Michael Wickens's picture
Affiliation: 
Cardiff Business School & University of York
Credentials: 
Professor of economics

Voting history

Euro weakness in 2022

Question 2: Should the ECB respond to movements in the euro-dollar exchange rate of the nature observed in 2022?

Answer:
No
Confidence level:
Confident
Comment:
Monetary policy should target inflation, not the exchange rate. This implies higher interest rates and a stronger euro.

Question 1: What was the main cause for the euro’s decline relative to the US dollar in 2022?

Answer:
Monetary policy differences
Confidence level:
Confident
Comment:
The key factor is the effect of UIP on nominal exchange rates over a period of time. ECB was slower than the Fed to raise interest rates and has raised them less to combat energy shocks and their transmission to other prices. As a result, inflation is higher, and is expected to remain higher, for longer than that in the US. UIP tells us that this would cause the euro to depreciate relative to the US dollar.

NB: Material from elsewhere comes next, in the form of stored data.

Relaxed structures: SnO2

The crystal structure of SnO2 was changed from Pbca to anatase or rutile. The composition was held, and the atoms and the lattice relaxed within each structure's symmetry.

SnO2 (Pbca), relaxed in SG4 (VASP):
{"group": "Pbca", "cell": {"a": 5.5, "b": 9.665, "c": 5.763}, "sites": [["O", "8c", 0.0321, 0.235, 0.6218], ["O", "8c", 0.1707, 0.0132, 0.8433], ["Sn", "8c", 0.1407, 0.63, 0.6032]]}

SnO2 (Pbca), relaxed in rSCAN (VASP):
{"group": "Pbca", "cell": {"a": 5.47, "b": 9.619, "c": 5.732}, "sites": [["O", "8c", 0.0319, 0.2347, 0.621], ["O", "8c", 0.1728, 0.0136, 0.8449], ["Sn", "8c", 0.1402, 0.6299, 0.6034]]}

SnO2 (I41/amd), relaxed in r2SCAN (VASP):
{"group": "I4_1/amd", "origin": 2, "cell": {"a": 4.005, "c": 10.228}, "sites": [["O", "8e", 0, 0.25, 0.0786], ["Sn", "4a", 0, 0.25, 0.875]]}

SnO2 (I41/amd), relaxed in SG4 (VASP):
{"group": "I4_1/amd", "origin": 2, "cell": {"a": 4.017, "c": 10.252}, "sites": [["O", "8e", 0, 0.25, 0.078], ["Sn", "4a", 0, 0.25, 0.875]]}

SnO2 (I41/amd), relaxed in rSCAN (VASP):
{"group": "I4_1/amd", "origin": 2, "cell": {"a": 3.994, "c": 10.179}, "sites": [["O", "8e", 0, 0.25, 0.0788], ["Sn", "4a", 0, 0.25, 0.875]]}

SnO2 (P42/mnm), relaxed in r2SCAN (VASP):
{"group": "P4_2/mnm", "cell": {"a": 4.766, "c": 3.208}, "sites": [["O", "4f", 0.1941, 0.8059, 0.5], ["Sn", "2a", 0, 0, 0]]}

SnO2 (P42/mnm), relaxed in SG4 (VASP):
{"group": "P4_2/mnm", "cell": {"a": 4.773, "c": 3.214}, "sites": [["O", "4f", 0.1937, 0.8063, 0.5], ["Sn", "2a", 0, 0, 0]]}

SnO2 (P42/mnm), relaxed in rSCAN (VASP):
{"group": "P4_2/mnm", "cell": {"a": 4.753, "c": 3.196}, "sites": [["O", "4f", 0.1941, 0.8059, 0.5], ["Sn", "2a", 0, 0, 0]]}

Addressing UK public finances after the mini-budget crisis

Question 3: Given the desired amount of deficit reduction, the Autumn Statement on balance:

Answer:
No opinion or other
Confidence level:
Confident
Comment:
As explained there was no need for either big spending or big tax cuts.

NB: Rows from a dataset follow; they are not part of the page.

Relaxed crystal structures

HoSc2Mn9 (R-3m), relaxed in r2SCAN:
{"group": "R-3m", "cell": {"a": 5.313, "c": 25.169}, "sites": [["Ho", "3a", 0, 0, 0], ["Sc", "6c", 0, 0, 0.1426], ["Mn", "3b", 0, 0, 0.5], ["Mn", "6c", 0, 0, 0.3379], ["Mn", "18h", 0.1607, 0.8393, 0.2479]]}

HoCr6Ge4 (C2), relaxed in r2SCAN:
{"group": "C2", "cell": {"a": 9.387, "b": 5.383, "c": 7.537, "beta": 112.61}, "sites": [["Ho", "2a", 0, 0, 0], ["Cr", "4c", 0.1001, 0.4939, 0.3249], ["Cr", "4c", 0.1446, 0.2632, 0.7027], ["Cr", "4c", 0.1654, 0.7569, 0.7064], ["Ge", "4c", 0.1269, 0.0001, 0.3974], ["Ge", "4c", 0.1531, 0.5093, 0.0009]]}

HoCr6Ge4C (R-3m), relaxed in r2SCAN:
{"group": "R-3m", "cell": {"a": 5.411, "c": 20.612}, "sites": [["Ho", "3a", 0, 0, 0], ["C", "3b", 0, 0, 0.5], ["Ge", "6c", 0, 0, 0.1305], ["Ge", "6c", 0, 0, 0.3326], ["Cr", "18h", 0.1673, 0.8327, 0.2312]]}

Ho3Mn2Ni7 (R-3m), relaxed in r2SCAN:
{"group": "R-3m", "cell": {"a": 5.041, "c": 23.926}, "sites": [["Ho", "3a", 0, 0, 0], ["Ho", "6c", 0, 0, 0.1391], ["Ni", "3b", 0, 0, 0.5], ["Mn", "6c", 0, 0, 0.333], ["Ni", "18h", 0.167, 0.833, 0.2503]]}

Ho3Mn2Cu7 (R-3m), relaxed in revTPSS:
{"group": "R-3m", "cell": {"a": 5.053, "c": 24.966}, "sites": [["Ho", "3a", 0, 0, 0], ["Ho", "6c", 0, 0, 0.1382], ["Cu", "3b", 0, 0, 0.5], ["Mn", "6c", 0, 0, 0.333], ["Cu", "18h", 0.1661, 0.8339, 0.2506]]}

Question 2: Relative to the Autumn statement, would the UK be better off reducing public debt

Answer:
Substantially slower
Confidence level:
Confident
Comment:
As explained, the debt-GDP ratio is already falling due negative real interest rates. Fiscal austerity just reduces growth and economic welfare. Despite the recent market tantrum, UK's the debt-GDP ratio is lower than, for example, the US and Germany, and the UK has never defaulted on its debt, so rationally the markets should not be concerned about a slow reduction in the UK's debt-GDP ratio.

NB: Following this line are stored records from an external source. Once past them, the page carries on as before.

Relaxed structures: LiTaO3

In LiTaO3, every Li atom was replaced by Na or K. Each began in the structure of LiTaO3, and the atoms and the lattice relaxed within its symmetry.

LiTaO3 (P4/mbm), unstable to distortion according to a learned potential, relaxed in PBE (Quantum ESPRESSO):
{"group": "P4/mbm", "cell": {"a": 5.424, "c": 3.944}, "sites": [["Li", "2c", 0, 0.5, 0.5], ["O", "2b", 0, 0, 0.5], ["O", "4g", 0.1789, 0.3211, 0], ["Ta", "2a", 0, 0, 0]]}

LiTaO3 (P4/mbm), unstable to distortion according to a learned potential, relaxed in r2SCAN (VASP):
{"group": "P4/mbm", "cell": {"a": 5.38, "c": 3.92}, "sites": [["Li", "2c", 0, 0.5, 0.5], ["O", "2b", 0, 0, 0.5], ["O", "4g", 0.1777, 0.3223, 0], ["Ta", "2a", 0, 0, 0]]}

Question 1: How necessary was it for the UK government to lower its deficit through tax increases or spending cuts in November 2022?

Answer:
Desirable
Confidence level:
Confident
Comment:
The aim of government policy should be to improve people's welfare. The main practical implication of this is to keep inflation low and growth high. At present inflation is high and growth is low. Reducing the deficit or government debt is justified only if it is consistent with improving welfare. As far as the fiscal position is concerned, the aim should be to reduce debt. Reducing the deficit achieves this and historically the UK has run primary surpluses. But historically inflation has been a larger influence on reducing the debt-GDP ratio while growth has not been a large factor. At present, thanks in part to the incompetence of the Bank of England, the real rate of interest less growth is heavily negative. This implies that the debt-GDP ratio will steadily fall over time without any deficit reduction. So reducing the deficit is not strictly necessary. Moreover, it will reduce growth which will slow the automatic reduction in the debt-GDP ratio. If, of course, real interest rates were to become positive then, given the UK's low growth, deficit reduction would become essential for the debt-GDP to fall.